“”Financing Risk and the Commercialization of Innovation” & “Investment Cycles and Startup Innovation”” by Matthew Rhodes-Kropf
Finance Seminar
Authors:
Matthew Rhodes-Kropf
Harvard Business SchoolRamana Nanda
Harvard Business School
Paper 1: "Financing Risk and the Commercialization of Innovation" We demonstrate how the financing equilibrium faced by investors in new ventures may either facilitate or hinder the degree of experimentation they are willing to undertake. Since new ventures are central to the technological revolutions that drive the process of creative destruction, we show that the financial market equilibrium plays a fundamental role in driving the commercialization of new technologies in the economy. A key contribution of our paper is to show how some projects (those more experimental in nature) face equilibrium financing risk even in a financial market with unlimited capital and all rational equally informed participants.

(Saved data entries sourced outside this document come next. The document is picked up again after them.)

Computed values

r2SCAN run on orthorhombic ordered Cd0.5Hg0.5S in Pmc2_1, (010) slab, slab thickness = 14.3 Å finished: EA = 5.0 eV
HSEsol+SOC run on monoclinic Cs3IrF6 in C2/m, (010) slab, slab thickness = 9.6 Å finished: EA = 1.5 eV
r2SCAN run on monoclinic RbBS3 in P2_1/c, (001) slab, slab thickness = 8.4 Å finished: EA = 2.4 eV
HSEsol run on Ca4GeS5, (100)-oriented slab, thickness: approx. 9 Å, indexing: ordered cell, substitution: Pb for outermost Ca finished: EA = 2.5 eV
LDA run on Mo5Se8Te2 in Cm, sheet, 2 layers finished: EA = 4.0 eV
PBEsol run on K2W2O7 in P21/c, (010) surface, 20.6 Å film finished: EA = 3.4 eV
PBEsol run on Al2Se3, (110)-oriented slab, ≈7 Å thick, Se → S substitution at the outermost Se sites finished: EA = 4.0 eV
HSE12s run on trigonal Cs2KI3 in P-3m1, (11-20) slab, slab thickness = 10.5 Å finished: EA = 1.5 eV
HSEsol run on CuAlTe2, neutral Cu monovacancy in a sheet, 36 atoms/cell (remark: doubtful: the run may have ended in a false, metastable or unconverged electronic or spin state) finished: EA = 5.1 eV
MS-PBEl run on tetragonal Ga2BAs3 in I-4m2, (100) slab, slab thickness = 3.8 Å finished: EA = 3.6 eV
r2SCAN run on rhombohedral ZrTeHI in R3m, freestanding sheet, 1 ML (remark: doubtful) finished: EA = 2.7 eV
r²SCAN+D3(BJ) run on monoclinic Bi2InO4F in C2/m, (010) slab, slab thickness = 3.4 Å finished: EA = 2.9 eV
PBEsol run on orthorhombic SrAu2SiSe4 in I222, (100) slab, slab thickness = 6.6 Å finished: EA = 3.4 eV
HSEsol+SOC run on monoclinic SnGeO3 in P2_1/c, freestanding sheet, 1 ML finished: EA = 3.2 eV
PBEsol run on Rb2NiSb2, (100) film, about 7 Å thick (on the ordered crystal's own axes), with As for the outermost Sb finished: EA = 1.2 eV
SOGGA run on Y2NiF8 in C2/m, (110) surface, 11.0 Å film finished: EA = 4.2 eV
PBEsol run on cotunnite PbCl2 in Pnma, (001) surface, 10.0 Å film finished: EA = 4.4 eV
SCAN+rVV10 run on monoclinic Sn2ZrF8 in C2/m, freestanding sheet, 1 ML finished: EA = 2.0 eV
HSE06 run on orthorhombic Ag3AuS2 in Ibam, (010) slab, slab thickness = 19.0 Å finished: EA = 3.3 eV
r2SCAN run on trigonal PbZnTe2 in P3m1, freestanding sheet, 2 ML (remark: doubtful) finished: EA = 4.2 eV
N12 run on tetragonal ordered Ba0.5Ca0.5Te2 in P4/nbm, (100) slab, slab thickness = 13.8 Å finished: EA = 3.4 eV
r²SCAN+D3(BJ) run on hexagonal ordered GaTe0.5S0.5 in P6_3mc, freestanding sheet, 1 ML (remark: doubtful) finished: EA = 3.7 eV
r2SCAN run on KLuO2 in P63/mmc, (11-20) surface, 6.7 Å film finished: EA = 0.9 eV
r2SCAN run on tetragonal Mg2AgGaSe4 in I-42m, (100) slab, slab thickness = 6.0 Å finished: EA = 4.2 eV
LDA run on CaO3, (010)-oriented slab, ≈9 Å thick, O → Se substitution at the outermost O sites finished: EA = 4.4 eV
MGGAC run on BaTlAs in P3m1, (11-20) surface, 6.9 Å film finished: EA = 2.5 eV
mTASK run on rhombohedral KAsF6 in R-3m, (11-20) slab, slab thickness = 15.0 Å finished: EA = 1.7 eV
HSE12 run on triclinic TlAsS2 in P-1, freestanding sheet, 1 ML finished: EA = 3.2 eV
WC run on Ba2OHI, (100)-oriented slab, thickness: approx. 12 Å, indexing: ordered cell, substitution: Sr for outermost Ba finished: EA = 1.1 eV
r²SCAN+SOC run on Zr3S2Se3Te, sheet finished: EA = 5.1 eV
r2SCAN run on LiLaAg2P2 in P-3m1, (10-10) surface, 11.1 Å film finished: EA = 4.4 eV
r2SCAN run on Sr2In2O5 in C2/m, (100) surface, 19.2 Å film finished: EA = 2.2 eV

By endogenizing the investor response to projects with financing risk, we demonstrate that the most novel ventures in the economy cannot be protected from financing risk and may only be commercialized in `hot' markets, when financing risk is low. Paper 2: "Investment Cycles and Startup Innovation" We find that VC-backed firms receiving their initial investment in hot markets are less likely to IPO, but conditional on going public are valued higher on the day of their IPO, have more patents and have more citations to their patents. Our results suggest that VCs invest in riskier and more innovative startups in hot markets (rather than just worse firms). This is true even for the most experienced VCs. Furthermore, our results suggest that the flood of capital in hot markets also plays a causal role in shifting investments to more novel startups – by lowering the cost of experimentation for early stage investors and allowing them to make riskier, more novel, investments.